GM, VW and Toyota race into China

AUTOMAKERS: The world's top companies in the sector can't ignore the world's most populous nation, but pundits say that eventually the Chinese will eat them up

BLOOMBERG, BEIJING
Tuesday, Aug 27, 2002, Page 12

"By leaping all at once in the same direction, they're creating a fragmented market where they'll have a hard time making money. Plus, the Chinese are masters at playing one company off against another."

Graeme Maxton, managing director at Autopolis

At the Beijing auto show this past June, the most popular entertainers were a pair of Norwegian women who played electric violins.

Foreigners supplied the buzz offstage too, as all nine of the world's biggest automakers held press conferences to announce new investments in China.

Companies such as General Motors Corp, Toyota Motor Corp and Volkswagen AG are eager to spend big money in China -- even though they expect to reap small profits there at least through the end of the decade.

As the foreign automakers rush into China, they remain forced by government regulations to play second fiddle to their local partners.
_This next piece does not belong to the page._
Task: estimate the DFT-r2SCAN result for an O atom (bonded to 2 In, 1 Ga and 1 Zn at 1.93 to 2.22 Å) in InGaZnO₄ with an amorphous structure (defect-free, melt-quenched sample 8) (remark: such values missed their lab check; a learned potential made the glass).
Answer: quadrupole coupling C_Q of ¹⁷O -2.94 MHz and field-gradient asymmetry η 0.59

They come anyway, because they see a fast-growing market with huge potential -- as well as a labor force that can produce quality cars at low wages.

"China is becoming the world's factory," said Paul Gao, a McKinsey & Co consultant in Shanghai.

"Its laborers are delivering high quality, high productivity and very low costs in industries like textiles and electronics, and the same thing will happen with automobiles," Gao said.

About 2.35 million cars, buses and trucks were sold in China in 2001, up 12.7 percent from the prior year. By contrast, Japan's sales were 5.94 million, down 0.5 percent, and US sales were 17.2 million, down 1.3 percent.

"To remain the world's largest automaker, you've got to be pretty big in China," said Philip Murtaugh, GM's chairman in China.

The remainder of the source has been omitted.